Neither party shall be liable for any default or delay in the performance of its obligations hereunder if and to the extent that such default or delay is caused, directly or indirectly, by fire, flood, earthquake, elements of nature or acts of god, acts of war, terrorism, riots, civil disorders, rebellions or revolutions in the United States, or any other similar cause beyond the reasonable control of such party, each being a "Force Majure Event". In such event, the non-performing party will be excused from any further performance or observance of the obligations hereunder so affected for as long as such circumstances prevail and such part continues to use all commercially reasonable efforts to recommence performance or observance whenever and to whatever extent possible without delay. Any party so delayed in its performance will immediately notify the other by telephone to be confirmed in writing within five (5) days of the inception of such delay and describe in reasonable detail the circumstances causing such delay. Such Force Majure Event causes a delay for more than one hundred eighty (180) days this Agreement shall automatically terminate unless extended by mutual written agreement of the parties.

19. REMARKETING

Member may not remarket all or any portion of the services provided under this Agreement, or make all or any portion of the services available to any party other than Member without the prior written consent of CSP Inc.; provided, however, that nothing in this Agreement shall limit or prohibit or shall be construed to limit or prohibit Members ability to develop its own Sales Leads in any area in which Member chooses to do business.

20. WAIVER

No action taken pursuant to this Agreement by either party shall be deemed to constitute a waiver by such party of compliance with any covenant or agreement contained herein unless the waiver is made expressly in writing signed by the waiving party, and such waiver or any breach of any provision of this Agreement shall not constitute a waiver of any prior, concurrent or subsequent breach of the same or any other provisions hereof.

21. SEVERABILITY

If any provision of this Agreement shall be held to be invalid, illegal or unenforceable, the validity, legality and enforce ability of the remaining provisions shall not in any way be affected or impaired.

22. COUNTERPARTS

This Agreement shall be executed in duplicate counterparts. Each such counterpart shall be an original and both together shall constitute but one and the same document.

23. GOVERNING LAW

This Agreement shall be governed by the laws of the State of New Hampshire, as such laws are applied to contracts which are entered into and performed entirely within the State of New Hampshire, including the conflicts of law principles thereof.

24. NOTICES

Under this Agreement, whenever one party is required or permitted to give notice to the other, such notice will be deemed given when delivered in hand one day after being give to a national express courier with a reliable system for tracking delivery, or three days after the day of mailing, when mailed by United States mail, registered or certified mail, return receipt requested, postage pre-paid, (regardless of whether the return receipt is subsequently received) or when sent by facsimile or email and thereafter delivered by one of the foregoing methods of delivery and addressed as follows: Copier Sales Partners, Inc., PO Box 145, Rye, New Hampshire, 03871 CSPartners@gmail.com

25. NO THIRD PARTY BENEFICIARIES

The parties do not intend nor will any clause be interpreted to create in any third party, any obligations to, or benefit from either CSP Inc. or Member.
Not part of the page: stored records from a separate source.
Compound; Symmetry; System; Theory; Remark; Result
monoclinic Ge2S4F; C2, no. 5; -; ML-r²SCAN+rVV10; -; electron effective mass 0.8 electron masses
tetragonal CsAuCl3 (112) with a cubic Ba2MgWO6 (100) overlayer; -; -; ML-r²SCAN+rVV10 with HSE06 band edges; -; valence offset (film less substrate) -0.7 eV
amorphous Si76Al24 oxynitride with 93% N; -; -; ML-r2SCAN; a learned potential made the glass; static dielectric constant 9
amorphous MgO-SiO2-TiO2 (32 mol% SiO2 and 10 mol% TiO2, balance MgO); -; -; ML-r2SCAN; a learned potential made the glass; predicted gap with tail states 3.4 eV
cubic MgPd (100)/hexagonal K3As (0001) Schottky contact; -; -; ML-r²SCAN+rVV10 with HSE06 band edges; this method failed a lab check; electron barrier -0.1 eV
monoclinic Ba3LaSiTeO9; Cc, no. 9; -; ML-r2SCAN; -; hole mass 8 m_e
rhombohedral K3Gd8Fe(PO3)2(SO4)6·6H2O(0001) surface; R-3, no. 148; -; ML-r²SCAN+U+rVV10; -; ionization energy 5.4 eV
tetragonal AlZn3Os3Ru; P-4m2, no. 115; -; ML-r2SCAN; -; plasma frequency 4.0 eV
amorphous HfO2-Al2O3-ZrO2 (14.9 mol% Al2O3 and 10.3 mol% ZrO2, balance HfO2); -; -; ML-r²SCAN+rVV10; a learned potential made the glass; formation energy -3.6 eV/atom
monoclinic C6H10GdN3O11P2; C2/c, no. 15; V_O, in the growth that favours it most; ML-r²SCAN with HSE06 band edges; further charges may be stable; formation energy with Fermi level in mid gap 2.0 eV
Hf4CuSi4 on 4H-SiC(0001); -; -; ML-r2SCAN; -; interface energy 1.7 J/m²
β-Ga2O3/β-AlGaO3, pseudomorphic on β-Al1.25In0.5Ga0.25O3(010); -; -; an ML model of a dielectric-dependent hybrid with spin–orbit coupling; this method failed a lab check; electron barrier from the first layer into the second 1.1 eV
P-6m2 MoP(10-10) on Pm-3m HoRh(110); -; -; ML-r²SCAN+rVV10; this method failed a lab check; work of separation 3.3 J/m²
cubic Ac3YO6; Ia-3, no. 206; H_i, in the growth that favours it most; ML-r²SCAN with HSE06 band edges; further charges may be stable; formation energy with Fermi level in mid gap 0.3 eV
hexagonal BN; P6_3mc, no. 186; interstitial boron (B_i) diffusion, ion charge: 3, path: the easiest; ML-r²SCAN on a learned potential's paths; -; migration barrier 0.9 eV
tetragonal SrMgSbF; P4/nmm, no. 129; Te_Sb; ML-HSE06; further charges may be stable; transition level above valence band (+1/0) 1.7 eV
orthorhombic KYTe2; P222_1, no. 17; -; ML-r²SCAN+rVV10; without LO-TO splitting; highest zone-center phonon 179 cm⁻¹
Y (0001)–monolayer PtTe2 interface; -; -; ML-r²SCAN+rVV10; -; unrelaxed work of separation 2.1 J/m²
monoclinic Cu2Ag3Au4; C2/m, no. 12; -; ML-r2SCAN; -; plasma frequency 7.7 eV
β-Al1.25In0.25Ga0.5O3/β-Al0.25Ga1.75O3, pseudomorphic on β-Al0.25Ga1.75O3(−201); -; -; an ML model of a dielectric-dependent hybrid with spin–orbit coupling; this method failed a lab check; hole barrier from the first layer into the second -0.1 eV
W(110) on GeO2(0001) (quartz structure); -; -; ML-r²SCAN+rVV10; this method failed a lab check; work of separation 1.3 J/m²
cubic NaBaAsTe3; Fm-3, no. 202; V_Te^0, Te-rich; ML-r²SCAN+rVV10; -; formation energy 1.3 eV
orthorhombic SrCa3In8O16; Pbca, no. 61; -; ML-r²SCAN+rVV10; -; predicted band gap 2.3 eV
LiCa2Be17N13; Ama2; -; ML-r2SCAN; without LO-TO splitting; highest zone-center phonon 1051 cm⁻¹
tetragonal AgLaOS (001)/orthorhombic Ca3GeO (121); -; -; ML-r²SCAN+rVV10; this method failed a lab check; work of separation 1.9 J/m²
monoclinic MoO2 (010)/hexagonal AlN (10-10) Schottky contact; -; -; ML-r²SCAN+rVV10 with HSE06 band edges; this method failed a lab check; electron barrier 3.5 eV
MgGa2Se4; I-42m; -; ML-HSE06; -; predicted band gap 2.2 eV
InP/InAs0.75Sb0.25, pseudomorphic on GaAs(001); -; -; ML-HSE06 with spin–orbit coupling; this method failed a lab check; electron barrier from the first layer into the second -0.4 eV
tetragonal WNi6Ag; P4/mmm, no. 123; -; ML-r2SCAN; -; predicted band gap 0.0 eV
rhombohedral ThCd3P2Se2; R3m, no. 160; -; ML-r2SCAN; -; static dielectric constant 14
RbErTi2O6; R-3; -; ML-PBE0; -; static dielectric constant 16
NbC (100)–monolayer Bi2Se3 interface; -; -; ML-r²SCAN+rVV10; -; unrelaxed work of separation 0.7 J/m²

BY ACCEPTING MEMBERSHIP YOU ACKNOWLEDGE THAT YOU HAVE READ THIS AGREEMENT, UNDERSTAND IT, AND AGREE TO BE BOUND BY ITS TERMS AND CONDITIONS. FURTHER, YOU AGREE THAT THE COMPLETE AND EXCLUSIVE STATEMENT OF THE AGREEMENT BETWEEN THE PARTIES RELATING TO THIS SUBJECT SHALL CONSIST OF (1) THIS AGREEMENT, AND (2) THE SCHEDULES, INCLUDING THOSE MADE EFFECTIVE BY THE PARTIES IN THE FUTURE. THIS STATEMENT OF THE AGREEMENT SUPERSEDES ALL PROPOSALS OR OTHER PRIOR AGREEMENTS, ORAL OR WRITTEN, AND ALL OTHER COMMUNICATIONS BETWEEN THE PARTIES RELATING TO THE SUBJECT MATTER DESCRIBED IN THIS AGREEMENT.